MINNEAPOLIS — A Roman Catholic priest accused of molesting several boys while claiming he was "horsing around" said leaders in the Archdiocese of St. Paul and Minneapolis allowed him to remain near children for years, even though parents had complained about his conduct as early as 1969, according to documents released Tuesday.

The documents also show that after a lawsuit was filed against the Rev. Jerome Kern in 1993, church leaders who knew about allegations against Kern chose to leave him in a Minnetonka parish, and assured parents he wasn't a risk. That lawsuit was later settled.

The redacted documents were made public Tuesday by attorneys for a man who claims Kern sexually abused him in the 1970s, when the man was 12 to 16 years old. They were released as part of a lawsuit filed last year that alleges the church created a public nuisance by keeping information about accused priests secret.

The attorneys also released a sworn deposition by Kern, in which Kern admits to touching at least one boy's genitals, over his swimming suit, while in a busy swimming pool.
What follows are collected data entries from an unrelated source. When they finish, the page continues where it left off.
{"formula": "AgInSeTe", "sg": "Cc", "xc": "PET-MAD-S 1.6 (machine-learned potential)", "lowest zone-centre optic mode frequency (negative when imaginary) [cm-1]": 26.38}
{"formula": "tetragonal Mn2LaSr2O7", "sg": "I4mm, #107", "case": "neutral La vacancy (V_La), cell size N_atoms = 48", "xc": "optPBE-vdW", "remark": "doubtful: the average over energy may be far from the value at the Fermi level itself, and can even change the other way", "N(E) within ~0.4 eV of EF [states/eV per atom]": 0.105}
{"formula": "tetragonal vanadium disilicide", "sg": "I4/mmm, #139", "case": "Sn atom occupying a Si lattice site (Sn_Si), site fraction 1/18", "xc": "GGA-PBEsol", "substitution energy E_sub [eV]": 2.00}
{"formula": "tetragonal Ni2MnW", "sg": "I4/mmm, #139", "case": "(100) surface, thickness t = 7.1 Å", "xc": "GGA-PBEsol", "surface energy per unit area [J m⁻²]": 2.88}
{"formula": "tetragonal Ni2YSiP", "sg": "I4mm, #107", "xc": "HSE", "N(E) within ~0.2 eV of EF [states/eV per atom]": 0.279}
{"formula": "monoclinic tin(II) iodide", "sg": "C2/m, #12", "case": "Te atom occupying an I lattice site (Te_I) (site 2 of 3), site fraction 1/18", "xc": "optPBE-vdW", "remark": "doubtful: the moment doesn't fit the electron count, so bands are partly filled on this k-mesh", "net spin magnetic moment per cell [μ_B]": 0.748, "highest spin moment of any atom [μ_B]": 0.195}
{"formula": "cubic BiAuTe", "sg": "P2_13, #198", "xc": "GGA-PBEsol", "remark": "without LO-TO splitting", "highest-frequency Γ mode without LO–TO splitting [cm-1]": 130}
{"formula": "HfIrCu4", "sg": "F-43m", "case": "Sc substituting for Hf, 1 in 4", "xc": "HSE", "N(E) within ~0.4 eV of EF [states/eV per atom]": 0.525}
{"formula": "trigonal Al4CuAg2Ir", "sg": "P3m1, #156", "case": "Ni atom occupying an Ir lattice site (Ni_Ir), site fraction 1/4", "xc": "r²SCAN+rVV10", "N(E) within ~0.4 eV of EF [states/eV per atom]": 0.220}
{"formula": "monoclinic PtSeTe", "sg": "P2_1/m, #11", "case": "(010) surface, thickness t = 3.9 Å", "xc": "GGA-PBEsol", "remark": "doubtful", "N(E) within ~0.2 eV of EF [states/eV per atom]": 0.495}
{"formula": "Ti2TaNbN4", "sg": "I4/mmm", "case": "(100) surface, 8.6 Å film", "xc": "HSEsol", "work function φ [eV]": 2.89}
{"formula": "ZrPd2Cu", "sg": "Pmmn", "xc": "GGA-PBEsol", "E_form [eV per atom]": -0.62}
{"formula": "GdPtSi", "sg": "I41md", "xc": "HISS", "theoretical band gap Eg [eV]": 0.00}
{"formula": "WMo2S4Te2", "sg": "Cm", "case": "sheet, 1 layer", "xc": "rVV10", "ionization energy [eV]": 5.38}
{"formula": "In3Ga2P3Sb2", "sg": "F222", "xc": "PET-OMat-S (machine-learned potential)", "mean atomic volume [Å³/atom]": 27.8}
{"formula": "orthorhombic PbSn3Ti12", "sg": "Imm2, #44", "xc": "PET-MAD-S 1.6 (machine-learned potential)", "E_form [eV per atom]": -0.28}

DFT (LDA) run on TaSSe (P63mc) finished: density of states within about 0.2 eV of the Fermi level = 0.763 states/eV per atom
DFT (r2SCAN) run on pyrite-type PtSb2 (#205), (001) face, d_slab = 13.1 Å finished: theoretical band gap = 0.15 eV [experimental value: bulk PtSb2 (Pa-3): band gap 0.11 eV (single crystal, thermal gap, from intrinsic region 120-300 K, resistivity vs temperature)]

AlF on Ru(0001)
functional: rev-vdW-DF2
d(Al_ads–Ru_surf), shortest: 2.55 Å
internal Al-F bond length of the adsorbate: 1.66 Å

AlH2(N(CH3)3) adsorbed at the Al-terminated (100) face of RuAl
functional: rev-vdW-DF2
d(Al_ads–Ru_surf), shortest: 2.47 Å
d_min(Al_ads-Al_surf): 2.56 Å
d(H_ads–Al_surf), shortest: 1.87 Å
internal Al-N bond length of the adsorbate: 2.07 Å
internal C-N bond length of the adsorbate: 1.49 Å
internal Al-H bond length of the adsorbate: 1.73 Å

First-principles data

When HfZrNbN3 (space group P63mc) is calculated with PET-OMat-S (machine-learned potential) (remark: without LO-TO splitting), the top zone-centre optical mode is 641 cm^-1.

We ran HSE06 hybrid DFT on tetragonal NiTa₇ (space group P4/mmm) (remark: without LO-TO splitting) and found that its top zone-centre optical mode is 198 cm^-1.

When CoPd3 (space group P4/mmm) (+1% biaxial strain in the (001) plane) is calculated with MEAM (force field) (remark: without LO-TO splitting), the top zone-centre optical mode is 300 cm^-1.

When tetragonal Hg₄S₂SeTe (space group P-4m2) is calculated with PET-MAD-S 1.6 (machine-learned potential) (remark: without LO-TO splitting), the top zone-centre optical mode is 227 cm^-1.

We ran MACE-MPA-0 (machine-learned potential) on tetragonal SrFeN (space group P4/nmm) (remark: doubtful: it relaxed to a cell whose proportions differ from the given one's by over 8%; without LO-TO splitting) and found that its top zone-centre optical mode is 674 cm^-1.

We ran DFT (PBEsol) on cubic LiScAuTl (space group F-43m) (remark: without LO-TO splitting) and found that its top zone-centre optical mode is 329 cm^-1.

When tetragonal BaLa₂Zn₃ (space group P4/mmm) is calculated with DFT (PBEsol) (remark: without LO-TO splitting), the top zone-centre optical mode is 122 cm^-1.

We ran DFT (PBEsol) on KCuTe (space group P-6m2) (remark: without LO-TO splitting) and found that its top zone-centre optical mode is 188 cm^-1.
With r²SCAN+D3(BJ), we obtain for Hf2TiSe4Te2 (C2/m, #12) an E_form of -1.26 eV/atom.

With LAK, we obtain for ordered ZrCuGa0.5Al0.5 (P-6m2, #187) (remark: doubtful: it includes the strain energy of another functional's geometry) an E_form of -0.42 eV/atom.

Calculations on HfPdZnSi2 (I-4m2, #119) with r2SCAN yield an E_form of -0.48 eV/atom.

Calculations on LaPdGa (Imm2, #44) with r²SCAN+SOC yield an E_form of -0.89 eV/atom.

With r²SCAN+rVV10, we obtain for PtAlF6 (C2/m, #12) an E_form of -2.43 eV/atom.

With HSE06, we obtain for Mg4RhNi (P4/mmm, #123) an E_form of -0.33 eV/atom.

Calculations on Hf2GaAs3 (P-4m2, #115) with r2SCAN yield an E_form of -0.81 eV/atom.

With HSE06, we obtain for SnS2 (Pbcn) (remark: doubtful: it includes the strain energy of another functional's geometry) an E_form of -0.21 eV/atom. In the lab, SnS2 (P-3m1) shows a formation enthalpy of -153.6 kJ/mol, or -0.5307 eV/atom (298 K).

Calculations on Ti6PdSb (Pm-3, #200) with r²SCAN-L (remark: doubtful: it includes the strain energy of another functional's geometry) yield an E_form of -0.34 eV/atom.

Calculations on Al3BP4 (R3m, #160) with MACE-MPA-0 (machine-learned potential) yield an E_form of -0.36 eV/atom.

With SCAN+rVV10, we obtain for TiCoGe2Si2 (R3m) an E_form of -0.29 eV/atom.

Calculations on AgPdZn2 (P4/mmm, #123) with WC (remark: doubtful: it includes the strain energy of another functional's geometry) yield an E_form of -0.30 eV/atom.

[HSE] trigonal PdF3 (palladium trifluoride) [P321], (10-10) surface, film thickness 6.3 Å (remark: doubtful: it includes the strain energy of another functional's geometry): surface energy γ = 0.17 J/m2
[MACE-MPA-0 (machine-learned potential)] (110) cubic HfRhCuAl surface [F-43m], film thickness 4.4 Å: surface energy γ = 1.48 J/m2
[r²SCAN] (110) tetragonal RuIrCuAl surface [P4mm], film thickness 10.1 Å: surface energy γ = 2.18 J/m2
[PET-OMat-S (machine-learned potential)] (100) tetragonal Y2Ag2Sn surface [P4/mbm], film thickness 11.4 Å: surface energy γ = 0.83 J/m2
[GGA-PBEsol] (001) wolframite-type gallium tantalate surface, film thickness 7.4 Å: surface energy γ = 1.54 J/m2
[MS0] (001) monoclinic Ag5Al6 surface [C2/m], film thickness 13.3 Å (remark: doubtful: it includes the strain energy of another functional's geometry): surface energy γ = 1.17 J/m2
[TM] (001) orthorhombic Ti3MoRh surface [Cmcm], film thickness 8.8 Å (remark: doubtful: it includes the strain energy of another functional's geometry): surface energy γ = 2.53 J/m2
[r²SCAN] (10-11) rhombohedral Hf4C3 surface [R-3m], film thickness 5.6 Å: surface energy γ = 3.28 J/m2
[DFT-LDA] ScHfRhZn [P4mm], (110) surface, 4.6 Å film: surface energy γ = 1.95 J/m2
[HSE12s+SOC] (100) monoclinic Cu2HfS3 surface [P2_1/m], film thickness 6.0 Å (remark: doubtful: it includes the strain energy of another functional's geometry): surface energy γ = 0.26 J/m2
[PET-OMat-S (machine-learned potential)] (11-20) rhombohedral In2AuCoSb2 surface [R-3m], film thickness 4.4 Å: surface energy γ = 0.55 J/m2
[r²SCAN] (110) tetragonal Ta8Ir surface [I4/mmm], film thickness 13.7 Å: surface energy γ = 2.85 J/m2
[HSE] (100) orthorhombic Pt2Cu surface [Pnma], film thickness 7.6 Å (remark: doubtful: it includes the strain energy of another functional's geometry): surface energy γ = 1.98 J/m2
[BEEF-vdW] (001) orthorhombic HfTi2GeO8 surface [Immm], film thickness 9.8 Å (remark: doubtful: it includes the strain energy of another functional's geometry): surface energy γ = 0.81 J/m2
[PET-OMAD-S (machine-learned potential)] (11-20) trigonal Sc2AuGa3 surface [P3m1], film thickness 6.5 Å: surface energy γ = 1.38 J/m2
[PET-OMat-S (machine-learned potential)] BaCa2Br6 [P-31m], (11-20) surface, 11.0 Å film: surface energy γ = 0.20 J/m2
[GGA-PBEsol] Zr3Ti3GeSi2 [P-62m], (10-10) surface, 6.1 Å film: surface energy γ = 2.59 J/m2
[HSE] (10-10) trigonal CdZn2Se3 surface [P31m], film thickness 6.1 Å: surface energy γ = 0.32 J/m2
[HSE] (010) orthorhombic Sc6Ir5Pt surface [Cmmm], film thickness 6.6 Å (remark: doubtful: it includes the strain energy of another functional's geometry): surface energy γ = 2.09 J/m2
[r²SCAN] (001) orthorhombic SnSeTe surface [Pnma], film thickness 8.8 Å (remark: doubtful: it includes the strain energy of another functional's geometry): surface energy γ = 0.15 J/m2
[GGA-PBEsol] monoclinic SrTa2O6 (strontium metatantalate) [C2/m], (010) surface, film thickness 7.7 Å: surface energy γ = 0.89 J/m2
[r²SCAN] (110) tetragonal V5WRu4 surface [P4/mmm], film thickness 8.5 Å: surface energy γ = 2.73 J/m2
[r2SCAN+D3(BJ)+SOC] (001) cubic SrPtGe surface [P2_13], film thickness 9.9 Å: surface energy γ = 1.30 J/m2
[PET-MAD-S 1.6 (machine-learned potential)] (110) tetragonal Ag4Sn surface [I4/m], film thickness 13.8 Å: surface energy γ = 0.98 J/m2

Kern denied touching several others in a sexual way and said he thought wrestling, horsing around, or "jostling" with youth was legitimate recreation.
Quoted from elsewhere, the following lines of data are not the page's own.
Formula & Space group & Case & Theory & Remark & Formation energy [eV] \\
\hline
cesium silver chloride (Cs$_{2}$AgCl$_{7}$) & C2/m & Va$_\text{Cl}$[0] center (4-fold site), 30-atom supercell, referenced to the pure elements & r2SCAN+D3(BJ) & doubtful: it includes the strain energy of another functional's geometry & 1.28 \\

Crystal  Space group  Theory  Result
RuMoW2  Fm-3m  HSE06  elastic stiffness c44 134.8 GPa; Poisson's ratio (Hill) 0.335; isotropic aggregate VP 5.559 km s⁻¹; transverse acoustic velocity vT in polycrystalline form 2.768 km s⁻¹; Debye temperature from elastic wave velocities 373.9 K
HgPb3STe3  R3m  PBEsol  lowest optical phonon frequency at Γ (imaginary shown as negative) 37.57 cm-1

| Compound | Space group | Method | Atomic volume [Å³/atom] |
|---|---|---|---|
| MgLaAgIn | F4̄3m | r2SCAN+SOC | 24.9 |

Calculated properties

formula  space group  case  method  remark  result  measured
K3Mg2BiO6  C2/m  -  HSE06 hybrid DFT  -  lattice constant a 5.561 Å; lattice constant b 9.644 Å; lattice constant c 6.367 Å; density 4.785 g/cm³; mean distance to the nearest neighbour 2.266 Å; β of the conventional cell 106.8 °  -
intermetallic Hf₂PdAl₃  R3̄m  fixed Hf₂NiAl₃ cell  r2SCAN meta-GGA  -  mean distance to the nearest neighbour 2.684 Å; mean distance from the Pd site to its 6 nearest neighbours 2.543 Å  -
intermetallic Ti₂VMo₂  R3̄m  -  GGA-PBEsol  without LO-TO splitting  highest zone-center phonon frequency 267 cm⁻¹  -
Hf3N4  R-3m  -  HSE06 hybrid DFT  -  theoretical smallest direct gap 2.591 eV  Hf3N4 (cubic (c-Hf3N4), I-43d): band gap 1.8 eV
sodium iridium sulfide NaIrS₂  P3̄m1  -  HSE06 hybrid DFT  -  theoretical band gap 2.24 eV  -
AlB2  P6/mmm  +2.4% uniaxial strain along [11-20]  MACE-MPA-0 (machine-learned potential)  -  volume 8.5 Å³ per atom  -
La3YSc2Se3S3  Cm  on the lattice of La3YLu2Se3S3  DFT-LDA  -  theoretical band gap 0.00 eV  -
copper mercury gallium sulfide CuHg₂GaS₄  I4̄  -  PBEsol+U  -  theoretical smallest direct gap 0.284 eV  -
cadmium mercury telluride Cd₅HgTe₆  P31m  -  Stillinger-Weber (force field)  -  volume 33.9 Å³ per atom  -
KIBr₂  R3̄m  -  r2SCAN meta-GGA  -  static dielectric constant 5.8  -
magnesium tantalum oxide Mg₂Ta₂O₇  Fd3̄m  -  DFT-LDA  -  mean electronic relative permittivity 5.105; long-wavelength refractive index (mean over directions) 2.259; birefringence (extraordinary less ordinary index) 0.000  -
SnCs₂Cl₄I₂  I4/mmm  -  GGA-PBEsol  -  hole mass (harmonic mean over directions) 1.057 m_e; shear modulus (Hill average) 5.04 GPa; Young's modulus (Hill average) 13.09 GPa; elastic constant C11 20.03 GPa; elastic constant C12 7.13 GPa; elastic constant C13 8.65 GPa  -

| formula | symmetry | case | theory | remark | result | experiment |
|---|---|---|---|---|---|---|
| Li3Y4AgSe8 | R-3m | - | DFT (r2SCAN) | - | modulus of elasticity in shear 24 GPa; Young's modulus 62 GPa | - |
| Sr15Ag4O24 | P2 | - | hybrid DFT (HSE06) | - | calculated bandgap energy 1.45 eV | - |
| Sc2TeSe2 | C2 | - | r²SCAN+rVV10 | - | bulk elastic modulus 51 GPa | - |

"At that time I thought it was appropriate, you know," Kern said. "Now I realize it's not."

He added: "I never thought of it as sexual."

Kern's attorney didn't immediately return a message seeking comment, and a spokesman for the archdiocese said the deposition stands on its own.
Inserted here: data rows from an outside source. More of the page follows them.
compound & space group & method & result \\
\hline
YRuAsO & P4/nmm, tetragonal & linear response in PBEsol & electron-phonon coupling constant λ 0.20 \\
Rb-Au-Zn compound RbAuZn$_2$ & R-3m, rhombohedral & LDA & calculated energy gap 0.00 eV \\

First-principles data

(0001)-oriented α-Al₂O₃ with its surface hydroxylated to 15.3 bridging OH per nm², surface Al atom (bonded to 5 O; 1.4 Å below the adsorbate-free surface's top heavy atom) beside intact adsorbed MoOCl4, coverage 0.73 × 10¹⁴ cm⁻² by r2SCAN ΔSCF on r2SCAN+rVV10 geometries (remark: its lab check passed, but had no case like this; its calibration, in a metal, may not carry over; a bond of the surface opens) -> core-level Al 2p3/2 binding energy (from the vacuum level of the adsorbate-free surface, calibrated to one measured line) 77.95 eV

{"compound": "tetragonal Pt2Si(101)", "space_group": "I4/mmm", "system": "outer planes as cut: Pt/Si/Pt/Pt at depths of 0.0/0.8/1.7/3.3 Å, axes: 4.0 × 4.0 × 6.0 Å", "measured": "Pt2Si (I4/mmm): work function = 5.17 eV (photoemission in ultrahigh vacuum)", "method": "RPBE//rev-vdW-DF2", "remark": "not checked against measurements", "work function Φ [eV]": 4.81}
{"compound": "Cu(110) under 3% of biaxial compression", "method": "RPBE", "work function Φ [eV]": 4.12}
Calculated properties

We ran DFT-PBEsol on MoPt<sub>2</sub>Cu [P4/mmm] (remark: without LO-TO splitting) and found that its ω<sub>max</sub>(Γ) is 243 cm⁻¹.
When Hf2PtSe3STe2 [Cm] (+3% biaxial strain in the (001) plane, other dimensions held) is calculated with SevenNet-l3i5+D3(BJ) (machine-learned potential) (remark: without LO-TO splitting), the ω<sub>max</sub>(Γ) is 294 cm⁻¹.
We ran SevenNet-l3i5 (machine-learned potential) on Ge2Sn4Se5Te [P3m1] (remark: without LO-TO splitting) and found that its ω<sub>max</sub>(Γ) is 176 cm⁻¹.
We ran DFT-HSE06 on NiRu3Cu8 [P-3m1] (remark: without LO-TO splitting) and found that its ω<sub>max</sub>(Γ) is 247 cm⁻¹.
We ran DFT-PBEsol on ordered Ta<sub>0.25</sub>Nb<sub>0.75</sub>N [Cmm2] (remark: without LO-TO splitting) and found that its ω<sub>max</sub>(Γ) is 575 cm⁻¹.
When cubic BaSi<sub>2</sub> (-2.4% (001) biaxial strain) is calculated with PBEsol+D3(BJ)-ATM+SOC (remark: without LO-TO splitting), the ω<sub>max</sub>(Γ) is 414 cm⁻¹. Experimentally, BaSi2 (orthorhombic, Pnma) has a highest zone-centre phonon of 486 cm⁻¹ (film, Raman microscopy).
When BaZnOSe [P3m1] (on the lattice of BaZnOTe) is calculated with HISS+SOC (remark: without LO-TO splitting), the ω<sub>max</sub>(Γ) is 521 cm⁻¹.
We ran DFT-r2SCAN on YIrH6 [R-3m] (remark: without LO-TO splitting) and found that its ω<sub>max</sub>(Γ) is 2219 cm⁻¹.
When Cd<sub>4</sub>LaY [F-43m] (lattice parameters set to Mg<sub>4</sub>LaY values) is calculated with DFT-r2SCAN (remark: without LO-TO splitting), the ω<sub>max</sub>(Γ) is 145 cm⁻¹.
When NaLiBe<sub>2</sub>Sb<sub>2</sub> [P-3m1] is calculated with DFT-PBEsol (remark: without LO-TO splitting), the ω<sub>max</sub>(Γ) is 482 cm⁻¹.
When beta-InSe (uniaxial strain ∥ [11-20]: -1%) is calculated with rVV10 (remark: without LO-TO splitting), the ω<sub>max</sub>(Γ) is 213 cm⁻¹. Experiment gives unstrained InSe (P63/mmc) a highest zone-centre phonon of 227 cm⁻¹ (micro-Raman at room temperature).
We ran MACE-MPA-0 (machine-learned potential) on TaNi<sub>6</sub>Sn [P4/mmm] (remark: without LO-TO splitting) and found that its ω<sub>max</sub>(Γ) is 246 cm⁻¹.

Jeff Anderson, an attorney for victims, said he has identified roughly 20 people who say they were abused by Kern. He said Kern is a "multiple serial offender who could not control his urges, who operates largely in denial."

He said it's disturbing that church officials made a conscious choice to keep Kern in ministry.

The documents, which include letters from parents and memos from church leaders, show church officials first received complaints about Kern in 1969. Other documents show a psychologist did not believe Kern was a risk.

Kern said in his deposition that he had not been restricted or prevented from being around children until 2002, when he was removed from active ministry. He said no church leaders told him that he should stop his behavior and no one suggested he was committing a crime.